5.2.3.2.2. Healthcheck checks

In this section we can find automated checks that allow us to know the state of the healthcheck of an environment and to be able to identify the errors related to them.

These automated checks can be find in the all_checks.yml file of the following path:

cd /usr/share/opennac/ansible/

The following points detail the different checks that ansible performs in an automated way as well as the tags available when executing them.

5.2.3.2.2.1. Checks

  • Ensure that the healthcheck is all in green by fetching it from the principal API

5.2.3.2.2.2. Tags

  • healthcheck

5.2.3.2.2.3. Data Structure

"healthcheck": {
    "{{ node_id }}": {
        "error": {
            "{{ healthcheck_id }}": "{{ healthcheck_msg }}"
        },
        "hostname": "{{ node_hostname }}",
        "ip": "{{ node_ip }}",
        "ok": {
            "{{ healthcheck_id }}": "{{ healthcheck_msg }}"
        }
    }
}

The data structure shown is explained below:

  • node_id: corresponds to the hostname of the node and contains the healthcheck status of the node’s services.

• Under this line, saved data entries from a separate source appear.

Calculated properties

bare Mo(110) versus amorphous Si3N4 with 4.3 NH2 and 4.3 NH per nm², initial uptake of Mo(C6H6)2 after the inhibitor (dimethylamino)trimethylsilane (100 Pa; a layer with a one-molecule gap in each cell wherever it stays), p_precursor = 10 Pa
functional: transition-state theory on r²SCAN+rVV10 (no better than guessing on published processes)
remark: this method missed its lab check on sticking probabilities; first steps on ideal surfaces, not a film's selectivity; one patch of a glass that a learned potential made; the limits are for a further step that takes 1 s or no time; the slab has a lower form; this approach missed its lab check on selectivity; uptake on Mo(110) may be too high; uptake on Si3N4 may be too low
lower estimate of log10 of the relative uptake rate, Mo(110) vs. Si3N4, at T = 150 °C: 16.8
lower estimate of log10 of the relative uptake rate, Mo(110) vs. Si3N4, at T = 250 °C: 14.5
lower estimate of log10 of the relative uptake rate, Mo(110) vs. Si3N4, at T = 350 °C: 13.0
maximum log10 ratio of uptake rates, Mo(110) over Si3N4, at 150 °C (upper bound): 20.4
maximum log10 ratio of uptake rates, Mo(110) over Si3N4, at 250 °C (upper bound): 17.4
maximum log10 ratio of uptake rates, Mo(110) over Si3N4, at 350 °C (upper bound): 15.2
NbN (niobium mononitride), film with its surfaces parallel to the (10-10) planes, roughly 8 Å in thickness, outermost Nb sites occupied by Ta | GGA-PBE | E<sub>vac</sub> − E<sub>F</sub>: 3.97 eV
lautite (CuAsS), (010) face, thickness t = 7.5 Å | LDA | E<sub>vac</sub> − E<sub>F</sub>: 5.30 eV
GeSb<sub>2</sub>Se<sub>2</sub>Te<sub>2</sub> (space group R3m) | PBE+rVV10L | calculated E<sub>g</sub>: 0.44 eV
Sc<sub>2</sub>YN<sub>3</sub> (space group P-3m1) | GGA-PBE | electronic density of states near the Fermi level (within about 0.2 eV): 0.021 states/eV per atom
MnS (manganese(II) sulfide) (space group R-3m), neutral S<sub>i</sub>, in the sulfur-rich limit, using a cell of 28 atoms | GGA-PBEsol | energy of formation: 1.20 eV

  • hostname: node hostname.

  • ip: node IP address.

  • ok: services in OK status.

  • error: services with ERROR status.

5.2.3.2.2.4. Example

Command:

ansible-playbook -i inventory all_checks.yml --tags "healthcheck"

Output:

"healthcheck": {
    "02-sensor-08": {
        "error": {
            "DISK_VAR": "ERROR: Partition incorrectly specified\n\n\tThis plugin shows the % of used space of a mounted partition, using the 'df' utility\n\n\t/usr/share/opennac/healthcheck/libexec/check_disk.sh:\n\t\t-c <integer>\tIf the % of used space is above <integer>, returns CRITICAL state\n\t\t-w <integer> r>\tIf the % of used space is below CRITICAL and above <integer>, returns WARNING state\n\t\t-d <device>\tThe partition or mountpoint to be checked. eg. /dev/sda1> 1, /home, /"
        },
        "hostname": "02-sensor-08",
        "ip": "10.10.39.17",
        "ok": {
            "CACHE": "Service REDIS is UP",
            "COLLECTD": "PROCS OK: 1 process with args '/usr/sbin/collectd' | procs=1;1:1;1:1;0;",
            "DHCPHELPERREADER": "PROCS OK: 1 process with args 'dhcp-helper-reader' | procs=1;;1:1;0;",
            "DISK_ROOT": "OK - / space used=2% | '/ usage'=2%;90;95;",
            "FILEBEAT": "PROCS OK: 1 process with args '/usr/share/filebeat/bin/filebeat' | procs=1;;1:1;0;",
            "SYSTEM_INFO": "role: SENSOR",
            "SYSTEM_LOAD": "OK - load average: 4.37, 4.97, 4.97|load1=4.370;100.000;125.000;0; load5=4.970;100.000;125.000;0; load15=4.970;100.000;125.000;0;",
            "TIME_SYNC": "Service TIME_SYNC is OK",
            "ZEEK": "ZEEKCTL STATUS OK - All 1 instances are running: zeek is running,"
        }
    }
}